Last month, Queensland's Attorney General Y'vette D'Ath applied to extend a supervision order that had been slapped on the serial rapist in 2013 beyond its October expiration date, but Supreme Court Justice David Jackson found there were there were "not reasonable grounds" to believe Fardon would be an unacceptable risk of reoffending.
This decision was last week appealed to the Queensland Court of Appeal, days before the supervision order was expected to expire.
The court today found there were reasonable grounds to believe Fardon was a "serious danger to the community" without being supervised, allowing the State Government's appeal.
Chief Justice Catherine Holmes, Justice Robert Gotterson and Justice James Henry extended the supervision order until a further hearing is listed.
The court also allowed new psychological evidence to be presented by Fardon at the next hearing.
During the appeal hearing Solicitor-General Peter Dunning QC argued Fardon, now 69, should not live unsupervised because he remains a "serious danger to the community".
The man, considered one of Queensland's worst sex offenders, was jailed for 13 years in 1988 for the violent rape of a woman and committed a further rape just four months after being released from jail.

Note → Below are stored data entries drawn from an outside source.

compound, symmetry, method, formation energy from the elements [eV per atom]
tetragonal Ba₂HBr₂F, P-4m2, ML-r2SCAN+rVV10, -2.59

Values estimated by a neural network for known or invented materials.

According to ML-r2SCAN, Ba1 Ga9 Mn2 [P6/mmm, #191] has an estimated band gap of 0.00 eV.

At the ML-r2SCAN level, orthorhombic ZnNa₂GeO₄ (Pmn2₁, #31) shows a bulk modulus of 80 GPa.

According to ML-r²SCAN+rVV10 with HSE06 band edges, a film of cubic CsH(100) on tetragonal ZrO₂(100) has a valence offset (film less substrate) of 1.35 eV.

Task: estimate the ML-r2SCAN+rVV10 result for amorphous Sr77Si23 oxide (remark: a learned potential made the glass).
Answer: E 58 GPa

Task: estimate the ML-r2SCAN result for Fe-P-W-Ta amorphous alloy (15 at.% P, 7 at.% W and 4 at.% Ta, balance Fe) (remark: a learned potential made the glass; the modulus is about 15% above a fully relaxed glass's).
Answer: E 154 GPa

Q: What does ML-r2SCAN+rVV10 give for amorphous silicon gallium zinc niobium oxide (Si0.52Ga0.19Zn0.16Nb0.13O1.81) (remark: a learned potential made the glass)?
A: The E is 66 GPa.

Q: What does ML-r2SCAN+rVV10 give for amorphous Zn56W19Ge13Si12 oxide (remark: a learned potential made the glass)?
A: The E is 67 GPa.

Task: estimate the ML-r2SCAN+rVV10 result for amorphous Si61Fe39 at 2.836 g/cm³ (remark: a learned potential made the glass).
Answer: E 214 GPa

Task: estimate the ML-r2SCAN+rVV10 result for a-PAlHfON (17.1 at.% P, 10.3 at.% Al, 8.2 at.% Hf, 43.8 at.% O and 20.6 at.% N) (remark: a learned potential made the glass).
Answer: E 125 GPa

Q: What does ML-r2SCAN+rVV10 give for amorphous Zn40Si21In21Hf18 oxide (remark: a learned potential made the glass)?
A: The E is 100 GPa.

Q: What does ML-r2SCAN+rVV10 give for a-(Sn0.67Zr0.21Si0.12)O2 (remark: a learned potential made the glass)?
A: The E is 120 GPa.

Task: estimate the ML-r2SCAN+rVV10 result for amorphous Zn66Ga29W5 oxide (remark: a learned potential made the glass).
Answer: E 90 GPa

Q: What does ML-r2SCAN give for Fe-Al-Co amorphous alloy (34 at.% Al and 18 at.% Co, balance Fe) (remark: a learned potential made the glass; the modulus is about 15% above a fully relaxed glass's)?
A: The E is 145 GPa.

Q: What does ML-r2SCAN+rVV10 give for amorphous niobium hafnium tantalum oxide (Nb0.75Hf0.2Ta0.05O2.4) (remark: a learned potential made the glass)?
A: The E is 77 GPa.

Q: What does ML-r2SCAN+rVV10 give for amorphous aluminum magnesium tellurium hafnium oxide (Al0.46Mg0.27Te0.18Hf0.09O1.5) (remark: a learned potential made the glass)?
A: The E is 114 GPa.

He is also responsible for the rape of a 12-year-old girl at gunpoint.
During the appeal hearing, Mr Dunning argued too much weight was given to psychiatric report that described Fardon as a "low risk" in the original hearing of the matter.
He said despite the fact Fardon's sex offences occurred some 30 years ago and the man had been living in the community on a supervision order for four years without complaint, he has "not been cured".
"These are features of his personality ... it's 30 years ago, but it's not something he's been cured of," Mr Dunning said.
"There are reasonable grounds to believe he is a serious danger to the community without such an order."
A supervision order requires an offender to be subject to curfews, counselling and restrictions.
Mr Dunning told the court despite the fact the psychiatric report described Fardon's risk of sexual offending in recent years as "reduced past moderate to low risk", it should be noted that he was considered high risk for decades before.
Fardon's lawyers argued during the hearing he had "not put a foot wrong" since being released into the community on a supervision order in 2013.
The court heard Fardon's offending in the past always occurred when he was intoxicated by alcohol and drugs and had now "sworn off" them.
The supervision order also restricted Fardon from consuming alcohol and drugs.
"There is clear evidence he has learned that the problems associated with his behaviour in the past has been related to alcohol and drugs and he has realised the error of his ways and sworn off them," barrister Daniel O'Gorman told the court last week.
Mr O'Gorman also argued Fardon had no ongoing proclivity toward serious criminal offending, sexual violence or sexual sadism.
He said the man's risk of reoffending had "markably diminished" because he was now almost 70 years old.